59. What has taken place in this: a petition was presented to the Court by the Advocate-General on behalf of the Lieutenant-Governor, with the charges against the persons implicated annexed to it. They state the fact of the collision between the two ships, the Ava and Brenhilda, and the particular acts of misconduct and incompetency alleged against each person. I think what has been furnished is as much as under Sections 6 and 7 the Local Government is required to transmit to the Court, and the Court to the persons charged.
60. Moreover, if these documents were insufficient, I do not think the objection would be one to jurisdiction strictly,–that is to say, I do not think the transmission of the statement is a condition precedent to the Local Government’s applying to the Court or to the Courts during an investigation; though the omission would be good ground for not commencing the investigation until it was made good.
61. But there are two other sections to be considered–s. 25, Sub-section (6), of the Merchant Shipping Act of 1862, and Section 14, Sub-section (a), of the Indian Act in question. The first says, that “no certificate shall be cancelled or suspended under this section, unless a copy of the report, or a statement of the case upon which the investigation is ordered, has been furnished to the owner of the certificate before the commencement of the investigation.” The second says, that “no certificate shall be cancelled or suspended unless the person holding the certificate has, before the commencement of the investigation, been furnished with a copy of the statement of the case upon which the investigation has been ordered.”
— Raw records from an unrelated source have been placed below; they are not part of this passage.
Estimates, from a fitted model

Columns: ML-estimated phonon thermal conductivity [W/(m K)]; ML-estimated enthalpy of formation [eV/atom]; ML-estimated thermal conductivity [W/(m K)]
HoNi4Ag: 5.9 -0.29 29.5
Na2Ga0.21Si0.79Se3: 0.57 -1.05 0.69
Cu0.54Ag0.46InSe2: 1.5 -0.49 1.78
B3.25La2Ru5Si0.75 (space group Fmmm): 6.7 -0.53 7.9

62. The conditions of both sections are, in my opinion, binding upon this Court. The point does not go strictly to jurisdiction, but if there be a failure to comply with either section, no certificate can be cancelled or suspended.
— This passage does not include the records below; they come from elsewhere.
Nb(110) coating on B-terminated ScB₂(0001)
functional: ML-r²SCAN+rVV10
remark: this method failed a lab check
reversible work per unit area to separate the interface into two free surfaces: 6.56 J m⁻²

Re(0001) on SrMoO4(001) (scheelite structure)
functional: ML-r²SCAN+rVV10
remark: this method failed a lab check
reversible work per unit area to separate the interface into two free surfaces: 1.08 J m⁻²

Ca(001) coating on IrO₂(110)
functional: ML-r²SCAN+rVV10
remark: this method failed a lab check
reversible work per unit area to separate the interface into two free surfaces: 4.03 J m⁻²

Ag(001) coating on Ti-terminated Ti₂SC(0001)
functional: ML-r²SCAN+rVV10
remark: this method failed a lab check
reversible work per unit area to separate the interface into two free surfaces: 3.20 J m⁻²

Sc(0001) coating on corundum-structured In₂O₃(0001)
functional: ML-r²SCAN+rVV10
remark: this method failed a lab check
reversible work per unit area to separate the interface into two free surfaces: 4.16 J m⁻²

Zr(0001) coating on NbSi₂(0001)
functional: ML-r²SCAN+rVV10
remark: this method failed a lab check
reversible work per unit area to separate the interface into two free surfaces: 4.31 J m⁻²

Li(110) on HfGeO4(112) (scheelite structure)
functional: ML-r²SCAN+rVV10
remark: this method failed a lab check
reversible work per unit area to separate the interface into two free surfaces: 2.44 J m⁻²

NiAl(110) coating on RhSi(001)
functional: ML-r²SCAN+rVV10
remark: this method failed a lab check
reversible work per unit area to separate the interface into two free surfaces: 2.86 J m⁻²

Cd(0001) coating on PtCoO₂(11−20)
functional: ML-r²SCAN+rVV10
remark: this method failed a lab check
reversible work per unit area to separate the interface into two free surfaces: 1.66 J m⁻²

Cr(110) coating on W-terminated WC(0001)
functional: ML-r²SCAN+rVV10
remark: this method failed a lab check
reversible work per unit area to separate the interface into two free surfaces: 5.04 J m⁻²

Zn(0001) on MoO2(100) (tugarinovite structure)
functional: ML-r²SCAN+rVV10
remark: this method failed a lab check
reversible work per unit area to separate the interface into two free surfaces: 0.87 J m⁻²

Mo(110) coating on RuSi(110)
functional: ML-r²SCAN+rVV10
remark: this method failed a lab check
reversible work per unit area to separate the interface into two free surfaces: 4.64 J m⁻²

In(101) coating on PdCoO₂(01−11)
functional: ML-r²SCAN+rVV10
remark: this method failed a lab check
reversible work per unit area to separate the interface into two free surfaces: 1.95 J m⁻²

CoAl(110) on KCl(001) (rock salt structure)
functional: ML-r²SCAN+rVV10
remark: this method failed a lab check
reversible work per unit area to separate the interface into two free surfaces: 0.30 J m⁻²

Ag(111) coating on Si₂N₂O(010)
functional: ML-r²SCAN+rVV10
remark: this method failed a lab check
reversible work per unit area to separate the interface into two free surfaces: 1.21 J m⁻²

Zn(0001) on B-ended Mo2B(001) (CuAl2 structure)
functional: ML-r²SCAN+rVV10
remark: this method failed a lab check
reversible work per unit area to separate the interface into two free surfaces: 2.18 J m⁻²

W(110) coating on BeO(11−20)
functional: ML-r²SCAN+rVV10
remark: this method failed a lab check
reversible work per unit area to separate the interface into two free surfaces: 1.14 J m⁻²

Cu(111) coating on LiGaO₂(010)
functional: ML-r²SCAN+rVV10
remark: this method failed a lab check
reversible work per unit area to separate the interface into two free surfaces: 1.25 J m⁻²

Al3Sc(111) on B-ended TaB2(0001) (aluminium diboride structure)
functional: ML-r²SCAN+rVV10
remark: this method failed a lab check
reversible work per unit area to separate the interface into two free surfaces: 2.88 J m⁻²

Li(110) coating on TaC(001)
functional: ML-r²SCAN+rVV10
remark: this method failed a lab check
reversible work per unit area to separate the interface into two free surfaces: 1.81 J m⁻²

Ag(111) coating on Ca-terminated CaZrO₃(010)
functional: ML-r²SCAN+rVV10
remark: this method failed a lab check
reversible work per unit area to separate the interface into two free surfaces: 0.78 J m⁻²

Ag(111) on SiO2(110) (rutile structure)
functional: ML-r²SCAN+rVV10
remark: this method failed a lab check
reversible work per unit area to separate the interface into two free surfaces: 0.66 J m⁻²

CuPd(110) on YAlO3(001) (orthorhombic perovskite structure)
functional: ML-r²SCAN+rVV10
remark: this method failed a lab check
reversible work per unit area to separate the interface into two free surfaces: 1.46 J m⁻²

Cu(111) coating on KBr(110)
functional: ML-r²SCAN+rVV10
remark: this method failed a lab check
reversible work per unit area to separate the interface into two free surfaces: 0.47 J m⁻²

Pt(001) on V-ended VB2(0001) (aluminium diboride structure)
functional: ML-r²SCAN+rVV10
remark: this method failed a lab check
reversible work per unit area to separate the interface into two free surfaces: 6.11 J m⁻²

Os(0001) on TaN-ended Ta2N(11−21) (ε-Fe2N structure)
functional: ML-r²SCAN+rVV10
remark: this method failed a lab check
reversible work per unit area to separate the interface into two free surfaces: 5.16 J m⁻²

Re(0001) coating on La₂O₃(0001)
functional: ML-r²SCAN+rVV10
remark: this method failed a lab check
reversible work per unit area to separate the interface into two free surfaces: 1.34 J m⁻²

Pb(001) coating on Pt₂Si(112)
functional: ML-r²SCAN+rVV10
remark: this method failed a lab check
reversible work per unit area to separate the interface into two free surfaces: 1.69 J m⁻²

Cu₃Au(111) coating on Mo-terminated MoC(0001)
functional: ML-r²SCAN+rVV10
remark: this method failed a lab check
reversible work per unit area to separate the interface into two free surfaces: 3.79 J m⁻²

Sb(0001) coating on AlF₃(10−10)
functional: ML-r²SCAN+rVV10
remark: this method failed a lab check
reversible work per unit area to separate the interface into two free surfaces: 0.19 J m⁻²

TiN(001) coating on RuO₂(101)
functional: ML-r²SCAN+rVV10
remark: this method failed a lab check
reversible work per unit area to separate the interface into two free surfaces: 2.64 J m⁻²

Sb(0001) coating on MgGa₂O₄(001)
functional: ML-r²SCAN+rVV10
remark: this method failed a lab check
reversible work per unit area to separate the interface into two free surfaces: 0.36 J m⁻²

63. I further think that the word “ordered” in those sections means, not ordered by any Court, but ordered in England by the Board of Trade; in India by the Local Government.
64. Now, the section of the Merchant Shipping Act which I have read requires, that, before the inquiry commences, a copy of the report, or a statement of the case upon which the investigation has been ordered, should be furnished to the persons charged; which means, in my judgment, a copy of the report if it be a report, a statement of the case if the case be not embodied in a report. In this case, it appears on the face of the petition, that the proposed inquiry was ordered by the Lieutenant-Governor upon the ground of the report of a special Court. I think, therefore, that the furnishing of copies of that report to the persons charged before the investigation commences, is a condition precedent to the Court’s cancelling or suspending their certificate.
65. The result is that, in my opinion, the objections to the jurisdiction fail, that the Court has power to make the investigation asked for, and that it should be held accordingly. But I also think it would be a futile inquiry, and could not usefully be held, unless the condition I have mentioned be complied with, if it has not been done already.